US 12,333,392 B2
Data de-identification using semantic equivalence for machine learning
Gandhi Sivakumar, Bentleigh (AU); Lynn Kwok, Bundoora (AU); Kushal S. Patel, Pune (IN); and Sarvesh S. Patel, Pune (IN)
Assigned to International Business Machines Corporation, Armonk, NY (US)
Filed by International Business Machines Corporation, Armonk, NY (US)
Filed on May 12, 2021, as Appl. No. 17/318,022.
Prior Publication US 2022/0366294 A1, Nov. 17, 2022
Int. Cl. G06F 3/0482 (2013.01); G06F 16/23 (2019.01); G06F 40/30 (2020.01); G06N 20/00 (2019.01)
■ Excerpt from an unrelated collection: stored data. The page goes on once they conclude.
Computed values

Compound & Symmetry & experimental value & Theory & Volume per atom [Å³ per atom] \\
\hline
orthorhombic molybdenum ruthenium silicide MoRuSi$_2$ & Pmm2 & - & PET-OMat-S (machine-learned potential) & 14.1 \\
rhombohedral Ge$_4$Si$_3$C & R3m & - & PET-OMat-S (machine-learned potential) & 19.3 \\
W3MoS6O2 & Cm & - & PBE+D3(BJ) & 16.3 \\
monoclinic ordered Hf$_{0.75}$Zr$_{0.25}$Se$_{1.75}$Te$_{0.25}$ & Cm & - & PBE+D3(BJ) & 24.9 \\
rock-salt AgBr & Fm-3m & volume = 24.04 Å³/atom (diffraction) & PBE & 24.9 \\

CPC G06N 20/00 (2019.01) [G06F 16/2379 (2019.01); G06F 40/30 (2020.01)] 20 Claims
OG exemplary drawing
 
1. A computer-implemented method comprising:
detecting a set of personal information data corresponding to a set of users in a set of training data;
transforming the set of training data into a set of semantically equivalent training data by replacing the set of personal information data with a set of semantic equivalent data, wherein the set of semantic equivalent data contains de-identified data with dimension retention;
training a machine learning model using the set of semantically equivalent training data, comprising:
loading metadata mapper objects into an object cache;
loading a user identity and associated access permissions into the metadata mapper objects; and
responsive to a polled thread receiving a response, requesting access to the semantically equivalent training data based on the cached metadata mapper objects; and
responsive to a runtime query from a client device, transforming personal information within the runtime query into semantic equivalencies, wherein the personal information is replaced with a semantic proximate associated with the set of semantic equivalent data and transmitted to the trained machine learning model.